An initiative that supports African scholars who have great potential but few educational opportunities is set to expand.
The University of Edinburgh's Mastercard Foundation Scholars Program is to more than double its intake of students in 2017/18.
Some 26 students who are committed to improving the lives of others will join the Program.
The increase follow the success of the Scholars Program's first year, when 12 students from six countries joined the University.
This year’s group includes students from South Sudan, Nigeria and Rwanda, Ethiopia and Uganda. Four of them will be studying on postgraduate distance learning degrees.
Charlegne Rambanapasi, from Harare, Zimbabwe, is one of the new undergraduates. She will shortly begin studying Chemical Engineering at Edinburgh.
Getting this scholarship means the world to me. I will be the first of five siblings to go to University. I'm hoping to learn a lot in terms of transformative leadership as well as technical expertise in my field of interest so that I can help transform and develop my country. I also want to get out of my shell and meet lots of people, make great friends and create tonnes of great memories.
The $27 million scholarship program will benefit some 200 African students over seven years.
Full scholarships will be offered to 80 undergraduate and 120 postgraduate students from Africa. The initiative will enable Edinburgh to offer opportunities to Africans with great academic potential but few educational opportunities.
Dorcas Amoh-Mensah, from Ghana, was part of the 2016/17 intake of Mastercard Foundation scholars. She will shortly complete her MSc in Africa and International Development.
The University has been an awesome place for me to learn, with a relatively open culture, where everyone is willing to support you to do better academically, socially and emotionally. My time at Edinburgh has also exposed me to the world. Learning and interacting with people from across the globe was one of my most cherished experiences. I now hope to contribute to the economic development and transformation of my own country and continent.
Students receive comprehensive support to assist in removing any barriers to study in Edinburgh.
They benefit from extra-curricular course elements including summer schools and internships in the UK and their home regions. These will help them to develop their abilities and make a difference to their countries and communities when they return home.
Africa is experiencing huge youth population growth as economic and employment growth stagnates. The University hopes to educate a new generation of African leaders who will create opportunities for others.
So far, the wider Mastercard Foundation Scholars Program has committed more than US$700 million to support the education and leadership development of more than 30,000 young people. Edinburgh is the first university in Europe to collaborate with the Mastercard Foundation Scholars Program.

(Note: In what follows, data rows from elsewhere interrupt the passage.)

{"formula": "reaction of adsorbed CH with adsorbed O to form adsorbed OH and adsorbed C on Ir(111)", "xc": "r2SCAN+rVV10//rev-vdW-DF2", "remark": "not checked against measurements", "reaction energy at infinite separation of the adsorbed species [eV]": 0.66}
{"formula": "Ni(PF3)3/NiAl(110) adsorption system (Al/Ni-terminated, 4.9 Al(CH3)/nm² preadsorbed)", "case": "lateral cell area: 1.64 nm²", "xc": "rev-vdW-DF2", "nearest-neighbour Ni_ads–Al_surf distance [Å]": 2.57, "shortest bond from adsorbate Ni to surface Ni [Å]": 2.68, "r_max(Ni–P), adsorbate-internal bonds [Å]": 2.10, "r_max(F–P), adsorbate-internal bonds [Å]": 1.61}
{"formula": "N interstitial at the Σ3 (112)[1-10] symmetric tilt grain boundary in CsCl-type IrAl", "case": "most energetically favourable site, 1 impurity atom per 0.88 nm²", "xc": "r²SCAN", "closest N-Al separation at the solute atom [Å]": 1.90, "closest N-Ir separation at the solute atom [Å]": 2.05, "q_Bader of the N solute [e]": -1.99, "N solute Voronoi volume [Å³]": 8.7}
{"formula": "Mo(110) (clean surface)", "case": "O atom (in ClMoO2; bonded to Mo, and to 3 Mo of the surface; one of 2 alike) of reacted MoO2Cl2 (split into ClMo (on Mo), 2 × O (on Mo) and Cl (on Mo)), areal coverage of 0.89 per square nanometer", "xc": "r2SCAN ΔSCF on r2SCAN+rVV10 geometries", "remark": "its lab check passed, but had no case like this; other products may be lower", "O 1s core-level binding energy (CLBE, Fermi-level reference, aligned to one measured peak) [eV]": 530.48}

With r2SCAN, we obtain for P substituting for C (site 7 of 8) in W3Si5C8 (Pm) (1 in 16) an a-axis lattice constant of 5.820 Å, a unit cell dimension b of 3.158 Å, a lattice parameter c of 10.22 Å, an average distance from the dopant site to its 4 nearest neighbors of 2.286 Å and a relative variation of the volume per atom of 3.362 %.
Calculations on Mg2Ag3In (P-3m1) with vdW-DF3-opt1 (remark: doubtful: it includes the strain energy of another functional's geometry) yield a formation energy from the elements of -0.20 eV per atom.
Calculations on a (100) film of SrScP (about 10 Å thick (on the ordered crystal's own axes), with Zr for the outermost Sc) with EV93 yield an E_vac − EF of 3.03 eV.
Calculations on a Sn atom occupying a Si lattice site in MgRuRhSi (No. 216) (substitution level 1/8) with PBEsol yield an energy of substitution of 1.19 eV.
Calculations on MoAl4 (I4/m) with TM yield a density of states N(E) averaged over approximately EF ± 0.2 eV of 0.512 states/eV per atom.
Calculations on Ni8Sb (No. 139) with PBEsol yield a bulk modulus K of 213 GPa.
With HSE06, we obtain for Mg8Hf3ZrPb4 (I4/mmm) a mean atomic volume of 21.8 A^3/atom.
Calculations on a Mg atom occupying an Ag lattice site in TiMo5IrAg (No. 25) (substitution level 1/4) with r²SCAN+SOC yield a density of states N(E) averaged over approximately EF ± 0.4 eV of 0.917 states/eV per atom.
Computed values

## unsupported 8-cation-layer (101) slab cleaved from ferroelectric o-ZrO2 (Pca21), polar axis c, with 3 × (O replaced by 2 F) on each face per 37 Å² cell
r²SCAN+rVV10 results
remark: not checked against measurements; it may have no barrier to the lower form; only metastable
vacuum level at the polarization's positive face minus that at its negative face: -1.05 eV
change in ionisation energy from the bare film (from the bulk band edge, mean of both faces): 2.58 eV

## tetragonal (P42/nmc) HfO2 with Zr on 25% of the cation sites, with the dopants filling adjacent cation planes in turn, normal to the polar phase's c axis, stress-free, Hf24Zr8O64 cell
HSE06 results
remark: the same calculation in r2SCAN+rVV10 missed its lab check; functionals disagree widely
mean static permittivity (at fixed strain): 71.0
lowest principal static permittivity (at fixed strain): 17.5
middle principal static permittivity (at fixed strain): 96.7
highest principal static permittivity (at fixed strain): 98.9

## Hf0.5Zr0.5O2 in the antipolar Pbca structure with a cation-site Ti doping level of 6.25%, clamped to the polar phase's (001) plane at -1% biaxial strain, in its own lowest orientation, one quasi-random Hf15Zr15Ti2O64 cell
PBEsol results
remark: not checked against measurements
energy relative to the polar Pca21 film: -17.2 meV per formula unit

## reaction NH* + O* → OH* + N* on Sc/Si-terminated ScSi(010) (axes c < a < b)
harmonic transition-state theory on RPBE//rev-vdW-DF2 results
remark: a lower minimum than the products' lies just after the saddle
log10 of the backward rate constant in s⁻¹ (300 °C, per site at unit coverages): 12.7

## ZnGaInO4 in P2/m, hydrogen-vacancy pair (H_i–v_Zn), Ga and Zn ordered in rows, charge 0, spin 1/2, about C1 symmetry, nucleus: O with 1 Ga at 1.89 Å and 1 Zn at 2.00 Å, with the most spin
HSE06 results
remark: this charge is never the stable one
isotropic ¹⁷O hyperfine coupling a: -47.1 MHz
axial ¹⁷O hyperfine coupling b (A∥ = a + 2b): -129 MHz
quadrupole coupling eQVzz/h of ¹⁷O: -14.3 MHz
field-gradient asymmetry η: 0.40
net spin on the atom (in its Voronoi cell): 0.870 electrons
net s spin on the atom (in its PAW sphere): 0.012 electrons

## bare Ru(0001), RuO4 adsorbed on a full inhibitor layer of ethanol (bound by EtOH → C2H5O* + ½ H2; 5.7 per nm²), less one molecule per cell,, 1.57 nm² cell
r²SCAN+rVV10 results
remark: not checked against measurements; the adsorbed precursor is ionized, so this holds only at about one per cell
molecular adsorption energy (negative if bound): -1.14 eV

## amorphous HfO2 with 6.7 OH per nm², reaction O-[C4H12NSi]* + Hf(OtBu)4 → O-Hf(OtBu)3* + [C4H12NSi]OtBu (Hf(OtBu)4 = tetrakis(tert-butoxo)hafnium) at a full inhibitor layer of bis(dimethylamino)dimethylsilane (bound by SiMe2(NMe2)2 + H* → SiC4H12N* + C2H7N; 1.7 per nm²), 1.19 nm² cell
optB88-vdW//r²SCAN+rVV10 results
remark: not checked against measurements; one patch of a glass that a learned potential made; the separated products may be too high
reaction energy (from the separated reactants to the separated products): -0.61 eV

## Si adatom on the Si termination of C40-NbSi2(10-11), ideal cut
RPBE results
remark: the same calculation in r2SCAN missed its lab check on pure metals' adatoms; its lowest form is Si vacancy plus 2 × Si adatom; a lower path may exist; may depend on the cell's size; may not be converged with the cell's size; uses lower magnetic states in which it wasn't relaxed; another, rearranged cut of this plane is lower; this ideal face wouldn't be stable in equilibrium
migration barrier (along [010]): 0.69 eV
migration barrier counted from the lowest metastable state on its path (along [010]): 0.41 eV
migration barrier (across [010]): 0.90 eV
migration barrier counted from the lowest metastable state on its path (across [010]): 0.58 eV
saddle-point energy relative to the unreconstructed defect (across [010]): 0.61 eV

## a Ge dangling bond (backed by two Si and one Ge) near the interface of SiO2 on relaxed Si0.25Ge0.75(001), 1.4 Å into the Si0.25Ge0.75 from interface 1, total charge +1, reaction: Ge-H + H on an anion → bare Ge + H2
HSE06 results
remark: one path at one site in one model; the reactants have a lower arrangement; this method missed its lab check
energy of the initial state relative to the neutral dangling bond alone, H2 in the gas and a hole at the valence edge of Si0.25Ge0.75: 0.44 eV

## Si0.5Ge0.5(100)(2×1) at 1 ML H coverage (one H on each dimer atom), reaction Ge-H* + SiHCl3 → Ge-SiHCl2* + HCl, 1.22 nm² cell
r²SCAN+rVV10 results
remark: not checked against measurements; one random arrangement of the alloy; other bonds change too
reaction energy (from the separated reactants to the adsorbed products): 0.28 eV
reaction energy (from the separated reactants to the separated products): 0.45 eV
desorption energy of the gaseous product: 0.17 eV

## antipolar orthorhombic (Pbca) ZrO2 with Ge on 6.25% of the cation sites, with the dopants filling adjacent cation planes in turn, normal to the polar phase's b axis, stress-free, Zr30Ge2O64 cell
LDA results
remark: not checked against measurements
energy relative to the polar Pca21 phase: 3.5 meV per formula unit

## Σ31 (651)[-111] symmetric tilt grain boundary in fcc Rh
PBEsol results
remark: not checked against measurements
work of separation: 4.30 J/m²

## tetragonal (P42/nmc) HfO2 with Cd on 9.38% of the cation sites and compensating vacancies on 4.69% of the O sites, stress-free, one quasi-random Hf29Cd3O61 cell
LDA results
remark: not checked against measurements; the tetragonal cell is distorted, and is tetragonal only on average
mean optical permittivity: 5.10

## monoclinic P21/c ZrO2 doped with 6.25% Ti on the cation sites, clamped to the polar phase's (001) plane at -3% biaxial strain, in its own lowest orientation, one quasi-random Zr30Ti2O64 cell
LDA results
remark: not checked against measurements
shortest edge of the pseudocubic cell: 4.845 Å
middle edge of the pseudocubic cell: 5.045 Å
longest edge of the pseudocubic cell: 5.346 Å

## bare NiSi(010), in the setting Pnma, whose b is the shortest axis, O atom (in C2H3O; bonded to C, and to Si of the surface) of reacted acetic acid (split into C2H3O (on Ni and Si) and OH (on Si)), coverage 0.89 per nm²
r²SCAN ΔSCF on r²SCAN+rVV10 geometries results
remark: its lab check passed, but had no case like this; the thin slab distorts; the surface is metastable, as it has a lower form; other products may be lower
core-level O 1s binding energy (from the Fermi level, calibrated to one measured line): 531.29 eV

## reaction 1/2 [RhCl(PF3)2]2(g) + 4/3 AlH3(N(CH3)3)(g) → RhAl(s) + 1/3 AlCl3(g) + 4/3 N(CH3)3(g) + 2 PF3(g) + 2 H2(g)
ωB97M(2) with measured sublimation enthalpies and rev-vdW-DF2's formation energy of the solid results
remark: the same calculation in ωB97M-V missed its lab check
reaction enthalpy at 298 K: -1.86 eV

## amorphous indium gallium zinc oxide with an atomic ratio of In:Ga:Zn = 5:1:6, Zn atom (with a share of the trapped electrons; neighbours O at 1.98, 1.98 and 1.99 Å; nearest metal In at 2.61 Å; 4.49 Å from the defect) at an O vacancy holding one H (charge -1; as H on metal; the missing O was bonded to 1 In, 1 Ga and 1 Zn; nearest metals Ga at 1.6 Å, In at 2.2 Å, Zn at 2.9 Å, In at 3.3 Å and In at 3.5 Å)
HSE06 ΔSCF on r²SCAN geometries results
remark: not checked against measurements; a learned potential made the glass; it may ionize in a larger cell; metals trap two of the electrons, and in HSE06 such forms are almost never as stable as charge +1; without the cell's charged background, about 0.2 eV higher per unit of positive charge
core-level Zn 2p binding-energy shift (relative to its element's mean in the defect-free film): -0.56 eV

## wurtzite GaN with Gd on 50% of the cation sites, stress-free, one quasi-random Ga24Gd24N48 cell
LDA results
remark: the same calculation in HSE06 missed its lab check; 4f levels left out
calculated band gap (counting any defect levels): 1.72 eV

## InP, indium-site zirconium (ZrIn)
r²SCAN+rVV10 results
Bader charge of the Zr atom (defect charge +1): 1.89 e

## indium interstitial in amorphous Ta50Si20N30, relaxed from the largest voids, mean over sites
r2SCAN results
remark: this method missed its lab check; a learned potential made the glass; the glass settled further at some sites; single hops understate the barrier to diffusion
barrier of the easiest single hop: 2.09 eV
solution energy at the easiest hop's saddle (against bulk In): 3.73 eV

## reaction of Co(tmeda)Cl2* with Al(C2H5)2* to form Co(tmeda)Cl* and Al(C2H5)2Cl* on Al/Co-terminated CoAl(110), tmeda: tetramethylethylenediamine
r²SCAN+rVV10//rev-vdW-DF2 results
remark: this method puts whole depositions too far uphill; the energy of spin polarization is rev-vdW-DF2's; the slab's lower magnetic state isn't used
reaction energy (each species adsorbed separately): -0.64 eV

## beta-Si3N4, silicon-site barium (BaSi)
r²SCAN with HSE06 band edges + a polaron self-interaction correction results
remark: the host's gap may be too narrow
transition level above valence band (-1/-2): 2.61 eV
transition level below conduction band (-1/-2): 3.16 eV

## gas-phase dissociation CF3CF=CHF⁻ → CHF=CF⁻ + CF3, parent molecule: (Z)-1,2,3,3,3-pentafluoropropene
ωB97M-V//ωB97X-D3(BJ) results
remark: not checked against measurements; the ion is twisted about the double bond; the ion is at best metastable
dissociation energy at 0 K: 2.65 eV

## single Au adatom on θ-TaN(0001), with a full layer of NH in the places of the next N
transition-state theory on RPBE with rev-vdW-DF2's prefactor results
remark: the same calculation in r2SCAN+rVV10 missed its lab check on barriers; the program warned about an electronic state; an idealized termination; only a scale, as the barrier is under 3 kT
rate per path of hopping in the easiest direction (25 °C): 4.2e+11 s⁻¹
rate per path of hopping in the easiest direction (100 °C): 4.4e+11 s⁻¹
rate per path of hopping in the easiest direction (250 °C): 4.6e+11 s⁻¹
rate per path of hopping in the easiest direction (400 °C): 4.7e+11 s⁻¹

First-principles data

crystal, symmetry, method, result, observed
fluorite CdF2, Fm-3m, PBE0, isotropic modulus of rigidity 31.5 GPa; E_iso 85.8 GPa; isotropic Poisson ratio ν 0.364; elastic stiffness c11 183 GPa; elastic stiffness c12 65.9 GPa; elastic stiffness c13 65.9 GPa, "shear modulus 33 GPa, Poisson's ratio 0.358 (fluorite, 295 K, Hill average of single-crystal constants, ultrasonic pulse), C11 182.7 GPa (fluorite, single crystal, 300 K, ultrasonic), C12 66.74 GPa"
CeRu2Si2, I4/mmm, LDA, isotropic modulus of rigidity 78.9 GPa; E_iso 205 GPa; isotropic Poisson ratio ν 0.299; elastic stiffness c11 268 GPa; elastic stiffness c12 170 GPa; elastic stiffness c13 104 GPa, "C11 214.5 GPa (tetragonal ThCr2Si2-type, 300 K, elastic constants reported in earlier work), C12 67 GPa (tetragonal ThCr2Si2-type, 300 K, elastic constants reported in earlier work), C13 80.6 GPa (tetragonal ThCr2Si2-type, 300 K, elastic constants reported in earlier work)"
epsilon-FeSi, P213, OFR2, isotropic modulus of rigidity 158 GPa; E_iso 390 GPa; isotropic Poisson ratio ν 0.230; elastic stiffness c11 430 GPa; elastic stiffness c12 145 GPa; elastic stiffness c13 145 GPa, "shear modulus 116.5 GPa (ultrasonic interferometry with synchrotron X-rays), Young's modulus 312 GPa (polycrystal, 273 K, flexural resonance), C11 346.3 GPa (single crystal, 6.5 K, ultrasonic pulse-echo), C12 112.9 GPa (single crystal, 292.8 K, ultrasonic pulse-echo)"
inverse spinel cobalt ferrite, "Imma, #74", r²SCAN, isotropic modulus of rigidity 70.1 GPa; E_iso 188 GPa; isotropic Poisson ratio ν 0.339, "CoFe2O4 (Fd-3m): Poisson's ratio 0.307 (polycrystal, 95% dense, ultrasonic longitudinal and transverse speeds)"
1T-titanium diselenide, "P-3m1, #164", vdW-DF3-opt2, isotropic modulus of rigidity 27.5 GPa; E_iso 67.5 GPa; isotropic Poisson ratio ν 0.225; elastic stiffness c11 115 GPa; elastic stiffness c12 26.1 GPa; elastic stiffness c13 17.8 GPa, "C11 120 GPa (trigonal, single crystal, inelastic neutron scattering), C12 42 GPa"
Cu6Sn5, C2/c, r2SCAN0, isotropic modulus of rigidity 55.6 GPa; E_iso 139 GPa; isotropic Poisson ratio ν 0.254; elastic stiffness c11 170 GPa; elastic stiffness c12 60.0 GPa; elastic stiffness c13 54.5 GPa, "shear modulus 32.68 GPa (293 K, from Young's modulus and Poisson's ratio measured in compression), Young's modulus 112.3 GPa (η, monoclinic), Poisson's ratio 0.31 (ultrasonic pulse-echo)"
dhcp lanthanum, "P63/mmc, #194", LAK, isotropic modulus of rigidity 13.6 GPa; E_iso 34.3 GPa; isotropic Poisson ratio ν 0.266; elastic stiffness c11 45.5 GPa; elastic stiffness c12 19.4 GPa; elastic stiffness c13 10.5 GPa, "shear modulus 14.9 GPa (dhcp), Young's modulus 39.2 GPa (α), Poisson's ratio 0.288 (A3 (hexagonal))"
spinel zinc gallate, -, optB86b-vdW, isotropic modulus of rigidity 79.3 GPa; E_iso 207 GPa; isotropic Poisson ratio ν 0.306; elastic stiffness c11 244 GPa; elastic stiffness c12 145 GPa; elastic stiffness c13 145 GPa, Young's modulus 227 GPa (polycrystal)
NbFeSb, F-43m, r²SCAN, isotropic modulus of rigidity 89.0 GPa; E_iso 229 GPa; isotropic Poisson ratio ν 0.287; elastic stiffness c11 342 GPa; elastic stiffness c12 97.5 GPa; elastic stiffness c13 97.5 GPa, -
tetragonal CsPb2Br5, -, r2SCAN0, isotropic modulus of rigidity 8.94 GPa; E_iso 22.1 GPa; isotropic Poisson ratio ν 0.238; elastic stiffness c11 31.2 GPa; elastic stiffness c12 18.0 GPa; elastic stiffness c13 7.1 GPa, -
δ′-LiAl3, -, optB88-vdW, isotropic modulus of rigidity 40.0 GPa; E_iso 98.4 GPa; isotropic Poisson ratio ν 0.228; elastic stiffness c11 129 GPa; elastic stiffness c12 26.1 GPa; elastic stiffness c13 26.1 GPa, -
alpha-Li2IrO3, C2/m, revPBE, isotropic modulus of rigidity 52.9 GPa; E_iso 137 GPa; isotropic Poisson ratio ν 0.294; elastic stiffness c11 214 GPa; elastic stiffness c12 79.0 GPa; elastic stiffness c13 66.6 GPa, -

The University of Edinburgh is committed to expanding access for students from around the world. It welcomed 602 students from 29 African countries last year.
The University’s largest cohorts in 2016/17 included 125 students from South Africa, 113 students from Nigeria and 85 students from Kenya.
It is engaged in multi-disciplinary research relating to Africa through its four Global Academies – Development, Health, Justice, and Environment and Society.
Edinburgh’s Centre of African Studies is a world leader of research on Africa and the largest research hub of its kind in Europe.
We are delighted, and proud, to see our first six postgraduate students complete their studies and our first six undergraduate students prepare for second year. We are also excited to welcome the 26 students who will joining us from 11 African countries in the coming weeks. Our Mastercard Foundation Scholars have already contributed in many ways to our university community - from better food to brighter billboards - and we’re looking forward to an equally exciting year ahead.